*Work order*
Return every line of the data below that includes the string "pure".
Segment Start: Dataset records
## Lu2ZrO5, (001) film, about 11 Å thick (on the ordered crystal's own axes), with Y for the outermost Lu
DFT (r2SCAN) results
ionization energy: 4.4 eV

## AgBi3O4Br2 (space group Amm2), Sn substituting for Bi (site 2 of 3), 1 in 9
r²SCAN+rVV10 results
substitution energy: 0.5 eV

## tetragonal Cu2HgS4Sn (space group I-42m), Ge dopant on a Hg site (Ge_Hg), 1-in-4 replacement
HISS results
calculated widest gap near the Fermi level: 0.896 eV
calculated gap between filled and empty levels: 0.896 eV
measured: undoped Cu2HgS4Sn (I-42m): band gap 0.9 eV (powder, diffuse reflectance)

## diamond cubic Sn, Mg substitutional (Mg_Sn), 1-in-32 replacement
optB88-vdW results
remark: doubtful
density of states within about 0.4 eV of the Fermi level: 0.298 states/eV per atom

## CaZnAsCl (space group R-3m)
HSEsol results
calculated smallest direct gap: 1.717 eV
hole mass (harmonic mean over directions): 0.318 m_e

## monoclinic Co3Fe5Pd2 (space group C2/m)
MACE-MPA-0 (machine-learned potential) results
elastic Debye temperature: 328.3 K

## trigonal Ga8SSe6Te (space group P3m1), neutral vacancy on the Ga sublattice (V_Ga) (site 2 of 8), 48-atom cell, chemical potentials of the pure elements
MACE-MPA-0+D3(BJ) (machine-learned potential) results
formation energy: 2.1 eV

## tetragonal MgPt2Zr2 (space group P4/mbm), neutral interstitial H atom (H_i), 30-site supercell
DFT (PBEsol) results
density of states within about 0.4 eV of the Fermi level: 0.613 states/eV per atom

## (11-20) rhombohedral Al2AsIn3N4 surface (space group R3m), thickness t = 5.3 Å
r²SCAN+SOC results
remark: doubtful: it includes the strain energy of another functional's geometry
surface energy: 1.1 J/m²

## CaGa2Ni2, (100)-cut slab, thickness ≈ 8 Å, Eu substituted for the outermost Ca
hybrid DFT (HSE06) results
spin polarisation near the Fermi level: -4.16 %
largest spin moment on one atom: 6.946 μB

## monoclinic CuNaPRb (space group P2_1/m), neutral Rb antisite on the Na site (Rb_Na), 32-atom cell, chemical potentials of the pure elements
DFT (PBEsol) results
formation energy: 0.3 eV

## cubic Ag3Cd (space group Pm-3m)
DFT (LDA) results
calculated band gap: 0.0 eV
Segment End: Dataset records
*Finished exercise*
## trigonal Ga8SSe6Te (space group P3m1), neutral vacancy on the Ga sublattice (V_Ga) (site 2 of 8), 48-atom cell, chemical potentials of the pure elements
## monoclinic CuNaPRb (space group P2_1/m), neutral Rb antisite on the Na site (Rb_Na), 32-atom cell, chemical potentials of the pure elements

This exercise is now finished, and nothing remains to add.